◆ EXERCISE INSTRUCTIONS ◆
Does the text below on reading lines from a file in C and C++ agree with each of these statements? Answer yes or no for each one and quote the deciding words exactly. (a) The POSIX getline() function and std::getline() have the same calling conventions. (b) Short of reading the whole file, there is no easy way to tell how big its longest line is. (c) The length of a line can be obtained before the line is read in.
======== DOCUMENT SEGMENT
If you use a streamed reader, all this will be hidden from you. See getline. The example below is based from the code here.
// getline with strings
#include <iostream>
#include <fstream>
#include <string>
using namespace std;
int main () {
string str;
ifstream ifs("data.txt");
getline (ifs,str);
cout << "first line of the file is " << str << ".\n";
}

In C, if you have POSIX 2008 libraries (more recent versions of Linux, for example), you can use the POSIX getline() function. If you don't have the function in your libraries, you can implement it easily enough, which is probably better than inventing your own interface to do the job.
In C++, you can use std::getline().
Even though the two functions have the same basic name, the calling conventions and semantics are quite different (because the languages C and C++ are quite different) - except that they both read a line of data from a file stream, of course.
There isn't an easy way to tell how big the longest line in a file is - except by reading the whole file to find out, which is kind of wasteful.

I would use an IFStream and use getline to read from a file.
http://www.cplusplus.com/doc/tutorial/files/
int main () {
string line;
ifstream myfile ("example.txt");
if (myfile.is_open())
{
while ( myfile.good() )
{
getline (myfile,line);
cout << line << endl;
}
myfile.close();
}
else cout << "Unable to open file";
return 0;
}

You can't get the length of line until after you read it in. You can, however, read into a buffer repeatedly until you reach the end of line.
For programming in c, try using fgets to read in a line of code. It will read n characters or stop if it encounters a newline. You can read in a small buffer of size n until the last character in the string is the newline.
See the link above for more information.
Here is an example on how to read an display a full line of file using a small buffer:
#include <stdio.h>
#include <string.h>
int main()
{
FILE * pFile;
const int n = 5;
char mystring [n];
int lineLength = 0;
pFile = fopen ("myfile.txt" , "r");
if (pFile == NULL)
================
======== SUPPLIED DATA
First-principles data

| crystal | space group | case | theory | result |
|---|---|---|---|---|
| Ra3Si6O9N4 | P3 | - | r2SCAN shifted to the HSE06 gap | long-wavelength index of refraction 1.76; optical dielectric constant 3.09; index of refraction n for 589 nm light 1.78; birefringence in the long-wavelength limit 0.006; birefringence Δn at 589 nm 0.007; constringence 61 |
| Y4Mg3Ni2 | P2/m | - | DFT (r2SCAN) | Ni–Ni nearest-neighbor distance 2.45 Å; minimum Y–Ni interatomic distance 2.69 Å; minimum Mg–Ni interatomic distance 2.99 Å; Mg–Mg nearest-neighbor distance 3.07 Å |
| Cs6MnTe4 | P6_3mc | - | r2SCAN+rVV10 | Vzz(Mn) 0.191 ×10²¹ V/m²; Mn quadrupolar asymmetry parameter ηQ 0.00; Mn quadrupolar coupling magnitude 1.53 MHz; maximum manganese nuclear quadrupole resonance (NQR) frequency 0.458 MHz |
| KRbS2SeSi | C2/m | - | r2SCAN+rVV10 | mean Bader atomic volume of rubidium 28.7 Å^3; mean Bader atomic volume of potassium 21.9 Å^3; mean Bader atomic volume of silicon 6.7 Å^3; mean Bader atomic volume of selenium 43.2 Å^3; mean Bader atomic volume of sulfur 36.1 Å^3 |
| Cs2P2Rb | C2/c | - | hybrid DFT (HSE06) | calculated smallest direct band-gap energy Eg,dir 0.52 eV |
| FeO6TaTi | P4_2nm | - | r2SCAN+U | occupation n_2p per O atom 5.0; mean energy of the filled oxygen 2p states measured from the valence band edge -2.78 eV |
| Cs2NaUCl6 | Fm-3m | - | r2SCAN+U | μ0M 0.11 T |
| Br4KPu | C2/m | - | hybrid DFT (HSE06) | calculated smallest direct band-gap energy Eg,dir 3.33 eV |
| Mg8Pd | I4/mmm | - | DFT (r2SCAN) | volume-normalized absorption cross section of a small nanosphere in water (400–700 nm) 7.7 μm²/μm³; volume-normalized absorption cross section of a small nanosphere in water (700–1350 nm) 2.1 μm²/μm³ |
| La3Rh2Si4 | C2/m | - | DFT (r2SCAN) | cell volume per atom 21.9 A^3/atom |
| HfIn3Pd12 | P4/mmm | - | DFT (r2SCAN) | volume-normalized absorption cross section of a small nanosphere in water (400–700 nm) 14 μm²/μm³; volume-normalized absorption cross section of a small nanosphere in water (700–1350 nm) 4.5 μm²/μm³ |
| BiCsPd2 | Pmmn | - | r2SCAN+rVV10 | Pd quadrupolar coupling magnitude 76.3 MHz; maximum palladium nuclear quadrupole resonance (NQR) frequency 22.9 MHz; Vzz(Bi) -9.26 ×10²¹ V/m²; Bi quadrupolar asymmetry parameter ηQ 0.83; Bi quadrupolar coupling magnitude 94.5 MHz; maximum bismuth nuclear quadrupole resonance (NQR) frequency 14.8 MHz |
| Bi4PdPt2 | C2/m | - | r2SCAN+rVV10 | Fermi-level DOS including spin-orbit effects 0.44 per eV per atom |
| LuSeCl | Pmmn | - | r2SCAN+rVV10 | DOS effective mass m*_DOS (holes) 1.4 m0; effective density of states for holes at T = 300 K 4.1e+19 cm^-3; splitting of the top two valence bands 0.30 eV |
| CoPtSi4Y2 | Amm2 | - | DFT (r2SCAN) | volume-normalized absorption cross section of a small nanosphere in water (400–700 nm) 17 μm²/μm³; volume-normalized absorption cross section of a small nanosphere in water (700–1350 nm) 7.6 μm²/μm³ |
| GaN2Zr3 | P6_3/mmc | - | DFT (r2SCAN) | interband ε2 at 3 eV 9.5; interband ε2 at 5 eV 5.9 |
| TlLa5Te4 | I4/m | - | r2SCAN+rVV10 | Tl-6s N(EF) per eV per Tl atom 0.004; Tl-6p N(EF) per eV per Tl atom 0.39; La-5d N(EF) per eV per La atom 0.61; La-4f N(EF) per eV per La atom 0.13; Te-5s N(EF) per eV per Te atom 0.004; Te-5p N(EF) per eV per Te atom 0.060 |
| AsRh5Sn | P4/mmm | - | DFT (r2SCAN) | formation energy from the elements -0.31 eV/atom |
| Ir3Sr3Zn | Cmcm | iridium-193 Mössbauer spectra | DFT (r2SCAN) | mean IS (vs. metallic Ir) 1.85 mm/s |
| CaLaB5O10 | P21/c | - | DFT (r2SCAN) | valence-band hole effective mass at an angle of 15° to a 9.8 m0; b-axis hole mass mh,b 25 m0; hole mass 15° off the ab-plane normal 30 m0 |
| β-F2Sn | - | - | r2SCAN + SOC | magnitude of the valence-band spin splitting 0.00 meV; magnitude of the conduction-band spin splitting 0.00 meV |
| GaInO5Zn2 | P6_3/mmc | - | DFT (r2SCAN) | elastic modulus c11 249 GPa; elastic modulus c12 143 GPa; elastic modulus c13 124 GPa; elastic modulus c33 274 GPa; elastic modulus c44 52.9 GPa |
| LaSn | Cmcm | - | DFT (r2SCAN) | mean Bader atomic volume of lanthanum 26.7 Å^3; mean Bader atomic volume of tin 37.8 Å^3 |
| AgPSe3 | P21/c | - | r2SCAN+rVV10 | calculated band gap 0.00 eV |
================
◆ EXERCISE OUTPUT ◆
(a) No: "the calling conventions and semantics are quite different"
(b) Yes: "There isn't an easy way to tell how big the longest line in a file is - except by reading the whole file to find out"
(c) No: "You can't get the length of line until after you read it in."